### WHAT IS REQUIRED:
List the names of all the different court cases cited in the article on online agreements, giving only the parties and naming each case once.

### QUOTED PASSAGE:
As companies increasingly rely on the Internet to reach new customers and clients, online agreements are becoming commonplace. These agreements can cover critical terms between a company and its clients and customers, whether “terms of service”, “privacy policies”, “terms of sale” or otherwise. Companies utilizing online agreements should be familiar with standard contract principles and avoid missteps that could render their agreements unenforceable.
“Clickwrap” and “Browsewrap”
Courts will categorize most online agreements as either “clickwrap” or “browsewrap” agreements. Clickwrap agreements require the user’s affirmative acknowledgment and agreement to terms before the user is allowed to continue to use the company’s websites or services. Browsewrap agreements are often found on a separate web page and do not require a user to seek out this page to utilize the company’s websites or services.
Clickwrap agreements will require a user to consent before continuing to use a company’s site or services (for example, a “pop up” on the screen requiring a user to click “I agree”). Courts routinely uphold the terms of clickwrap agreements – by requiring a physical manifestation of assent of the user, a user is on notice of the terms of such agreement.
Modifying Existing Online Agreements
When drafting online agreements, it is best to avoid using language that implies that one party can make unilateral modifications to that agreement. Companies should provide a procedure within the online agreement for modifications and follow the outlined procedure. After making changes to an online policy or agreement, a company should consider utilizing a “pop-up” to notify users of changes to the policy and require affirmative acceptance to proceed.
The information in this article is for informational purposes only and does not constitute formal, legal advice. If you have questions about your online agreements, consult with one of the attorneys from Roberts McGivney Zagotta LLC for advice.
 See Nguyen v. Barnes & Noble, Inc., 763 F.3d 1171 (9th Cir. 2014). See also Fteja v. Facebook, Inc., 841 F. Supp. 2d 829 (S.D.N.Y. 2012); Berkson v. Gogo LLC, 97 F. Supp. 3d 359 (E.D.N.Y. 2015)
 See Nguyen v. Barnes & Noble, Inc., 763 F.3d 1171 (9th Cir. 2014).
 Id. at 1178; See also AvePoint, Inc. v. Power Tools, Inc., 981 F.Supp.2d 496, 510 (W.D. Va. 2013)
 See Douglas v. U.S. District Court, 495 F.3d 1062 (9th Cir. 2007); Rodman v. Safeway, Inc., 2015 U.S. Dist. LEXIS 17523 (N.D. Cal. 2015)

### GIVEN MATERIAL:
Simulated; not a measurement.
{"material": "amorphous Co₆₄P₂₂Nb₁₄", "nominal_atomic_percent": {"Co": 64.0, "Nb": 14.0, "P": 22.0}, "how_its_cells_were_made": "The learned potential PET-OMat-S 1.0 cooled 4 melts of about 100 atoms (starting temperature 1800 to 2100 K) at 20 to 23 K/ps, with its pressure corrected to DFT's, to 45% of their starting temperature, and then to 300 K in a few ps. VASP, in r²SCAN at one k-point, with collinear spin from a ferromagnetic start, then relaxed each glass's atoms and volume at 0 K. So fast a quench leaves more disorder than a real glass has, and the composition may really crystallise or unmix.", "cell": "Number 2 of 4. One cell's values scatter about the glass's.", "atoms_in_the_cell": {"Co": 64, "Nb": 14, "P": 22}, "structure": {"method": "A learned potential's quench, relaxed in r²SCAN by VASP.", "cubic_cell_side_angstrom": 10.569, "positions_angstrom": {"Co": [[4.94, 1.84, 5.26], [4.59, 8.39, 3.54], [3.7, 4.61, 8.18], [4.15, 2.37, 9.19], [1.2, 9.87, 9.38], [9.03, 10.23, 6.98], [9.97, 2.69, 1.77], [5.35, 0.1, 10.11], [10.4, 6.18, 5.41], [0.76, 1.62, 3.37], [3.26, 0.25, 8.33], [2.82, 3.93, 0.11], [8.6, 7.02, 3.98], [6.19, 5.84, 0.73], [2.57, 7.89, 1.89], [0.89, 8.63, 6.98], [6.1, 5.43, 8.8], [3.46, 9.01, 10.17], [1.37, 5.92, 1.07], [1.61, 3.87, 2.43], [10.28, 2.4, 7.52], [1.46, 1.92, 9.4], [8.01, 1.98, 8.14], [8.98, 6.62, 1.49], [10.16, 6.58, 7.94], [4.13, 10.03, 1.6], [6.92, 7.62, 2.04], [1.84, 5.72, 3.93], [1.18, 4.96, 9.18], [5.07, 5.76, 6.42], [10.15, 8.94, 4.79], [1.76, 10.1, 1.05], [2.24, 1.7, 5.34], [8.08, 6.58, 9.66], [3.22, 2.4, 3.32], [7.16, 3.83, 10.22], [6.61, 1.79, 3.3], [10.06, 4.94, 2.88], [9.45, 4.64, 0.35], [5.83, 8.11, 5.83], [1.96, 3.26, 7.41], [2.48, 10.44, 3.42], [10.21, 1.14, 5.45], [0.22, 8.2, 0.77], [6.17, 8.23, 10.15], [2.1, 8.18, 4.58], [8.66, 4.45, 8.53], [0.26, 7.16, 3.04], [1.2, 0.61, 7.27], [6.6, 3.86, 5.02], [6.08, 10.27, 4.63], [8.75, 3.74, 6.29], [7.53, 8.38, 7.9], [9.05, 8.95, 2.47], [8.51, 10.47, 4.22], [9.48, 2.48, 9.9], [7.52, 1.67, 0.73], [1.48, 7.47, 9.3], [5.0, 9.17, 8.13], [1.97, 1.83, 1.31], [5.6, 0.96, 7.65], [9.65, 8.71, 9.11], [7.74, 10.39, 9.48], [9.02, 2.72, 4.03]], "Nb": [[3.83, 9.96, 5.84], [3.84, 5.29, 2.11], [4.87, 2.26, 1.23], [9.89, 0.12, 0.67], [7.57, 4.02, 2.16], [3.77, 6.53, 9.81], [0.68, 3.67, 4.95], [7.51, 1.57, 5.77], [6.01, 3.51, 7.41], [6.05, 6.08, 3.92], [2.1, 6.19, 6.8], [6.6, 10.13, 1.88], [7.69, 6.05, 6.62], [3.65, 4.12, 5.26]], "P": [[2.85, 8.62, 8.03], [8.25, 8.62, 0.34], [0.08, 4.61, 7.21], [9.95, 0.55, 8.78], [4.78, 7.82, 1.31], [0.73, 3.46, 0.29], [6.69, 9.96, 6.74], [3.76, 6.76, 4.84], [4.6, 0.59, 3.38], [10.27, 6.48, 10.07], [3.71, 1.99, 7.01], [5.25, 3.6, 3.35], [7.09, 8.53, 3.99], [1.29, 10.19, 5.3], [8.48, 4.9, 4.43], [9.29, 8.01, 6.59], [4.9, 4.31, 10.26], [3.21, 0.76, 10.47], [0.69, 9.28, 2.75], [6.33, 1.91, 9.5], [8.6, 1.2, 2.54], [5.69, 7.23, 7.91]]}}, "density": {"method": "The volume that VASP's r²SCAN gave after the learned potential's quench.", "known_error": "Against 31 measured amorphous metals it was 3% high on average, and its root-mean-square error in a change was 9%.", "g_per_cm3": 8.09}}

### RESULT OF THIS TASK:
- Nguyen v. Barnes & Noble, Inc.
- Fteja v. Facebook, Inc.
- Berkson v. Gogo LLC
- AvePoint, Inc. v. Power Tools, Inc.
- Douglas v. U.S. District Court
- Rodman v. Safeway, Inc.